Dropping Out from the Ming Scene Too
During the Ming, which had a few periods of anti-Confucian purges under this most totalitarian of dynasties, the scholars developed the golden age of the Chinese novel and opera.

So there's innovation and individuality galore in this tradition.

Sunday, January 30, 2011

All Carrots, No Sticks -- But Still Read and Treasured


The Analects and Zhuangzi are, like the Jewish and Christian Bibles and their cousin, Islam’s Qur’an, ancient religious texts still read today. But something important separates the Chinese texts from their monotheistic counterparts: there is no threat of angering a god and burning forever in Hell if you don’t read the Chinese texts. Fear plays no part in winning readers for them. The Chinese texts seem to have lived so long because they’re worth reading in themselves, with no strings attached. They’re all carrot and no stick.

That says something worth thinking about.

Dreams of Master Kong


It’s time for me to start writing my own creative responses to China. It’s been my life-love, after all, for several years now (see my "Love Letter to China" for proof). It's like my favorite band or TV show, with this difference: it's got 3,000 years of "episodes" in art, music, literature, philosophy, and -- compared to every other major civilization in the world (in my view, India comes in a close second place, and Islamic and Western civilizations bring up the rear) -- all of these "episodes" are refreshingly sane and civilized. I'll die before finishing reading and otherwise exploring this vast and deep sea. That's sad and wonderful at the same time. I'll never be bored or wishing I had something interesting to do.

"At Fifty, I Knew the Mandate of Heaven"

I feel like a love-sick teenager in my attraction to China’s history -- and  Confucianism is a large part of that attraction.

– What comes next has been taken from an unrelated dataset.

First-principles data

HSE06 hybrid DFT gives hexagonal ZnAuNd2Si2 (space group P-6m2) (remark: doubtful: the run may have ended in a false, metastable or unconverged electronic or spin state) a N(E) within ~0.2 eV of E_F of 1.055 states/eV per atom, a spin polarization ratio near the Fermi energy of 92.12 % and a largest on-site spin moment of 3.560 μ_B. OFR2 gives rhombohedral Ag2AuNi (space group R3m) a N(E) within ~0.2 eV of E_F of 0.648 states/eV per atom, a mean Fermi velocity ⟨v_F⟩ of 4.898 10⁵ m/s, a spin polarization ratio near the Fermi energy of -39.77 % and a largest on-site spin moment of 0.370 μ_B. vdW-DF-cx predicts that cubic NiGe (space group P213) (remark: doubtful: the average over energy may be far from the value at the Fermi level itself, and can even change the other way) has a N(E) within ~0.2 eV of E_F of 0.426 states/eV per atom. r2SCAN+rVV10 gives trigonal MnSeF (space group P3m1) (applied [11-20]–[1-100] shear of +0.75%) a N(E) within ~0.2 eV of E_F of 0.324 states/eV per atom, a mean Fermi velocity ⟨v_F⟩ of 3.210 10⁵ m/s, a spin polarization ratio near the Fermi energy of 99.99 %, a largest on-site spin moment of 3.985 μ_B, an E(ε) − E(0) of 0.062 meV atom⁻¹ and a shear stress of 0.165 GPa. HSE06 hybrid DFT gives tetragonal NiFe5 (space group P4/mmm) (remark: not the ground state) a N(E) within ~0.2 eV of E_F of 0.392 states/eV per atom, a spin polarization ratio near the Fermi energy of -40.41 % and a largest on-site spin moment of 3.229 μ_B. HSE06 hybrid DFT predicts that orthorhombic NiRu3 (space group Pmm2) has a N(E) within ~0.2 eV of E_F of 0.752 states/eV per atom and a mean Fermi velocity ⟨v_F⟩ of 4.602 10⁵ m/s. DFT-LDA gives tetragonal SnPbIn2Rb2 (space group P4mm) (remark: doubtful) a N(E) within ~0.2 eV of E_F of 0.188 states/eV per atom. PBEsol+SOC predicts that monoclinic W3Ta (space group P2/m) has a N(E) within ~0.2 eV of E_F of 0.337 states/eV per atom and a mean Fermi velocity ⟨v_F⟩ of 7.378 10⁵ m/s.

I totally get Confucius saying “I’m getting old. It’s been so long since I dreamed of the Duke of Zhou.” Like me, he saw the beauty too, and literally fell in love with it so deeply that it invaded his dreams. Leaders who know they're out of a job (and possibly a life) if they don't take care of all the people, and not just the powerful; people who know that harmony in the family -- two-way harmony -- is the First Duty in life; politics that say trust and food are more important than armies; values that say wisdom and education mean more than studying how to make more money than the next greedy schmuck up the ladder from you; taste that says manners and music and people should be naturally beautiful and refined (I love that ritual has nothing to do with religion or heavens, and everything to do with honoring this heaven called Earth, and "doing unto others" on a daily -- not just a Sunday morning -- basis); "success" defined as being hired to help others with your talents, and not to help yourself to more self-indulgent toys than the next soulless sap; religion that says "We don't pretend to know what can't be known, so we choose to focus on how to live well while here on earth." On and on. I get why he dreamed about it. He saw how beautiful life could be if things still worked that way in his time. I see the same thing now, as I look at the youths in my age obsessed with digital heroism, gangster poetry about "bitches and whores," and the worship, if we're honest, of money for its own sake.

Things could be much more beautiful.